The program I am installing is called POCKETSPHINX. They have a website I will list later in this post, but for now lets just get it installed and working !!

We need the base package as well as the pocketsphinx addon. I generally put these into /usr/local/src as an area where they can be safely compiled. So download and extract the packages as follows :

Check out - Download Youtube video - CentOS (Linux), Windows, Mac

wget -O pocketsphinx-5prealpha.tar.gz "http://downloads.sourceforge.net/project/cmusphinx/pocketsphinx/5prealpha/pocketsphinx-5prealpha.tar.gz?r=http%3A%2F%2Fsourceforge.net%2Fprojects%2Fcmusphinx%2Ffiles%2Fpocketsphinx%2F5prealpha%2F&ts=1447353369&use_mirror=netix"

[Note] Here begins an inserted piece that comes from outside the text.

distance between an atom of the substrate and one of the film.", "contact_potential_eV": "The film's work function less the substrate's, on the bare faces that join.", "standard_errors": "Rough allowances for tied endings, a field in a slab, charge in r²SCAN's bands or a semimetal's gap on the k-mesh. They aren't statistical, and leave out the method's own error."}, "search": ["the learned potential PET-MAD, with D3's dispersion, relaxed 96 placings of 3 pairs of endings, and has a work of separation of 3.16 J/m² for this one", "TaN ends, before relaxing and in one cell of its face, in N, Ta at 0.6 Å, TaN at 1.0 Å, Ta at 1.4 Å", "NbSi₂ ends, before relaxing and in one cell of its face, in Si, NbSi at 0.5 Å, Nb at 1.1 Å, NbSi at 1.7 Å", "NbSi₂ is chiral, and the search may have laid it in either hand"], "other_endings": ["in the same DFT with NbSi₂ ending in Si₂, Si at 0.7 Å, NbSi at 1.2 Å, Nb at 1.8 Å, which ranks 0.03 J/m² behind: contact potential +0.94 eV and work of separation 2.77 J/m², with a bare work function of 5.03 eV for NbSi₂ and Si–N nearest across (its joined cell's furthest atom, of Si, moved 0.71 Å; less sure, for a rearranged bare slab)", "in the same DFT with NbSi₂ ending in Si, Si at 0.7 Å, NbSi at 1.2 Å, Nb at 1.8 Å (the cut goes through a plane of Si₂, and leaves it partly filled, with Si), which ranks 0.24 J/m² behind: contact potential +0.56 eV and work of separation 2.42 J/m², with a bare work function of 4.66 eV for NbSi₂ and Si–N nearest across (its joined cell's furthest atom, of Si, moved 0.68 Å)", "another pair of endings ties with the first, in this ranking or in the potential's alone, so its values could have come first"], "bonding": "shortest distance across 2.02 Å (Nb–N, the film's atom first); contacts within 1.17 times their covalent radii and 0.7 Å of both atoms' shortest: Nb–N 5.4 per nm² at 2.02–2.44 Å, Si–N 0.9 per nm² at 2.06 Å, Si–Ta 10.8 per nm² at 2.55–3.13 Å, Nb–Ta 3.6 per nm² at 2.62–3.46 Å", "structure": {"cell_A": [[-10.385, 0.0, 0.0], [0.0, -10.707, 0.0], [0.0, 0.0, 40.32]], "symbols": "N Ta Ta N Ta N N Ta Ta N Ta N N Ta Ta N Ta N N Ta Ta N Ta N N Ta Ta N Ta N N Ta Ta N Ta N N Ta Ta N Ta N N Ta Ta N Ta N N Ta Ta N Ta N N Ta Ta N Ta N N Ta Ta N Ta N N Ta Ta N Ta N N Ta Ta N Ta N N Ta Ta N Ta N N Ta Ta N Ta N N Ta Ta N Ta N N Ta Ta N Ta N N Ta Ta N Ta N N Ta Ta N Ta N N Ta Ta N Ta N Si Si Si Si Nb Nb Nb Si Si Si Si Si Si Nb Nb Nb Si Si Si Si Si Si Nb Nb Nb Si Si Si Si Si Si Nb Nb Nb Si Si Si Si Si Si Nb Nb Nb Si Si Si Si Si Si Nb Nb Nb Si Si Si Si Si Si Nb Nb Nb Si Si Si Si Si Si Nb Nb Nb Si Si Si Si Si Si Nb Nb Nb Si Si Si Si Si Si Nb Nb Nb Si Si Si Si Si Si Nb Nb Nb Si Si Si Si Si Si Nb Nb Nb Si Si", "substrate_atoms": 120, "positions_from_the_learned_potential_A": [[-1.62, -0.64, 7.2], [-2.56, -2.28, 7.8], [-5.2, -4.51, 8.08], [-7.19, -4.34, 7.99], [-5.17, -0.99, 8.46], [-4.2, -2.96, 9.0], [-1.59, -2.11, 9.57], [-2.6, -3.94, 10.1], [-2.61, -0.6, 10.5], [-4.63, -0.63, 10.5], [-5.19, -2.67, 10.9], [-4.18, -4.5, 11.46], [-6.78, -3.67, 12.0], [-5.19, -0.15, 12.55], [-2.6, -2.2, 12.95], [-4.64, -2.2, 12.95], [-5.2, -4.25, 13.35], [-1.57, -0.72, 13.88], [-6.78, -5.24, 14.44], [-5.24, -1.74, 14.97], [-2.63, -3.79, 15.38], [-4.65, -3.78, 15.4], [-2.62, -0.46, 15.73], [-1.57, -2.3, 16.25], [-4.26, -1.47, 16.76], [-5.24, -3.35, 17.46], [-7.84, -5.23, 17.93], [-2.13, -0.01, 17.68], [-2.7, -2.16, 17.97], [-6.7, -3.79, 19.0], [-9.41, -6.0, 7.2], [-10.35, -7.64, 7.8], [-2.6, -9.87, 8.08], [-4.59, -9.69, 7.99], [-2.57, -6.35, 8.46], [-1.61, -8.31, 9.0], [-9.37, -7.46, 9.57], [-0.0, -9.29, 10.1], [-0.01, -5.96, 10.5], [-2.04, -5.98, 10.5], [-2.59, -8.03, 10.9], [-1.58, -9.85, 11.46], [-4.18, -9.02, 12.0], [-2.6, -5.51, 12.55], [-0.0, -7.55, 12.95], [-2.04, -7.55, 12.95], [-2.6, -9.59, 13.35], [-9.37, -6.07, 13.88], [-4.2, -10.6, 14.42], [-2.59, -7.08, 15.02], [-0.02, -9.11, 15.36], [-2.04, -9.11, 15.44], [-0.01, -5.82, 15.77], [-9.33, -7.68, 16.23], [-1.6, -6.8, 16.95], [-2.59, -8.66, 17.57], [-5.08, -10.69, 17.93], [-9.83, -5.38, 17.74], [-10.24, -7.41, 18.1], [-4.21, -9.14, 18.87], [-6.82, -0.64, 7.2], [-7.75, -2.28, 7.8], [-0.0, -4.51, 8.08], [-2.0, -4.34, 7.99], [-10.36, -0.99, 8.46], [-9.4, -2.96, 9.0], [-6.78, -2.11, 9.57], [-7.79, -3.94, 10.1], [-7.8, -0.6, 10.5], [-9.83, -0.63, 10.5], [-10.38, -2.67, 10.9], [-9.37, -4.5, 11.46], [-1.58, -3.67, 12.0], [-0.0, -0.15, 12.55], [-7.79, -2.2, 12.95], [-9.83, -2.2, 12.95], [-0.0, -4.24, 13.36], [-6.8, -0.73, 13.9], [-1.59, -5.25, 14.44], [-10.38, -1.72, 15.02], [-7.8, -3.76, 15.42], [-9.82, -3.77, 15.42], [-7.78, -0.48, 15.84], [-6.82, -2.29, 16.38], [-9.48, -1.4, 17.05], [-0.07, -3.38, 17.51], [-2.65, -5.32, 18.03], [-7.11, -0.06, 17.9], [-7.84, 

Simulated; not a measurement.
{"material": "amorphous Sc₀.₈Hf₀.₂O₁.₃₇N₀.₁₅ on GaN", "family": "amorphous insulators on GaN and silicon carbide", "design": {"channel": "GaN", "host": "Sc", "guest": "Hf", "share": 0.2, "nitrogen": 0.1}, "what": "one periodic stack of partly crystallised Sc₀.₈Hf₀.₂O₁.₃₇N₀.₁₅ and GaN(0001), with two interfaces", "formula": "Ga120Hf9Sc36H18N128O69", "method": "Quenched from the melt with the learned potential PET-MAD, and partly relaxed in r²SCAN with the channel's inner planes held. The barriers use this stack's line-up, HSE06 edges for the channel, and dielectric-dependent PBE0 edges for the vibrating glass. The channel is two mirrored halves, whose backs are capped with hydrogen and face each other across a gap.", "check_against_measurements": {"summary": "Barriers for holes were compared with 18 photoemission values from three groups, mostly of simple oxides on GaN. A change of insulator within one group's values was 0.63 eV off, against 1.03 eV for predicting no change, but among the metal oxides alone it was hardly better than predicting no change. Barriers for electrons failed the same check (1.6 eV off, no better than no change), and oxynitrides, the interface's own dipole and the other properties are unchecked.", "properties": {"barrier for holes": {"bar": "missed, with an error in a change of 0.63 eV, where 0.5 was allowed and predicting no change gives 1.03", "least_change_taken_as_resolved": "0.65 eV"}}, "failed": {"barrier for electrons": "an error in a change of 1.63 eV, against a bar of 0.50 and 1.60 for predicting no change"}}, "known_limit": "Against 12 measured cases on GaN and SiC, ten of this method's conduction edges were within about 0.8 eV, as often high as low. MgO's was about 3 eV too low, and that of an oxide of Al and Ti 1.5 eV too high. So a change in the barrier for electrons between insulators was no better than predicting none.", "caveats": ["By our own rule, a cell is partly crystallised if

tar -zxvf pocketsphinx-5prealpha.tar.gz
wget -O sphinxbase-5prealpha.tar.gz "http://downloads.sourceforge.net/project/cmusphinx/sphinxbase/5prealpha/sphinxbase-5prealpha.tar.gz?r=http%3A%2F%2Fsourceforge.net%2Fprojects%2Fcmusphinx%2Ffiles%2Fsphinxbase%2F5prealpha%2F&ts=1447353479&use_mirror=netassist"
tar -zxvf sphinxbase-5prealpha.tar.gz

mv sphinxbase-5prealpha sphinxbase

If the above download links dont work then simply get the latest from the CMUSphinx download page HERE

I then found out that in order to first install sphinxbase it has a couple of dependencies including Python. To install those do this :

yum install bison python-devel.x86_64 pcre-devel.x86_64

The other issue I had was it also requires a version of SWIG which is newer than the one in the standard Centos repositories. To get that I downloaded and compiled the latest version of swig (3.0.7) from their sourceforge page :

wget "http://prdownloads.sourceforge.net/swig/swig-3.0.7.tar.gz"


tar -zxvf swig-3.0.7.tar.gz

cd swig-3.0.7 ./configure make make install

Now that all the dependencies for sphinxbase were installed I compiled it like this :

cd /usr/local/src/sphinxbase ./configure --enable-fixed --without-lapack make make install

In the README for pocketsphinx it says that in order to compile it it was required to have the sphinxbase code within the pocketsphinx src directory. So I copied it like this :

cd /usr/local/src/pocketsphinx-5prealpha cp -r ../sphinxbase .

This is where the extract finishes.